While a rabbinic scholar might occasionally claim that a suggested interpretation of a biblical or talmudic text came to him in a dream, the habit of Jacob of Marvege (13th century) of using information conveyed to him in dreams as authoritative in law was extremely unusual.

After fasting and employing other techniques, Jacob would present halakhic (Jewish legal) queries to heaven, to which he received replies in dreams. These replies are recorded in Jacob’s work entitled Responsa from Heaven. We should not be surprised that, according to the work, ‘Heaven’ always had the same halakhic opinions as the French talmudists.

Interpretation & Fasting

The talmudic statement that a dream depends on how it is interpreted, puzzling to the more philosophically minded, is discussed in the Responsa of Solomon Ibn Adret.
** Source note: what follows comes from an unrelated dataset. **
DFT results

When ordered Zn₀.₇₅Hg₀.₂₅Se in P-43m is calculated with PET-MAD-S 1.6+D3(BJ) (machine-learned potential), the formation energy referenced to the F-43m phases of ZnSe and HgSe is 16.07 meV atom⁻¹.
Calculated properties

[SCAN+rVV10] intermetallic RuRh2Pt6 (space group C2/m, #12), neutral Ru-on-Rh antisite (Ru_{Rh}), 36-atom supercell: density of states within about 0.4 eV of the Fermi energy = 1.358 states/eV per atom
[DFT-PBEsol] La3Pt3P2 (lanthanum platinum phosphide), (001)-oriented film, thickness: approx. 8 Å, indexing: ordered cell, substitution: Ag for outermost Pt: calculated bandgap = 0.00 eV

Based on a talmudic passage, a special ceremony developed of interpreting for good a bad dream. The procedure was for the man who had the dream to say to three other persons: “I have had a dream and do not know what to make of it”; and they would reply: “The dream is a good one and is for your good.”

Many people, disturbed by a bad dream, would fast in order to ward off the possible evil effects. The rabbis allowed such a fast to be undertaken even on the Sabbath in order to release the man from his anxiety but they required him to undertake another fast for having fasted on the Sabbath.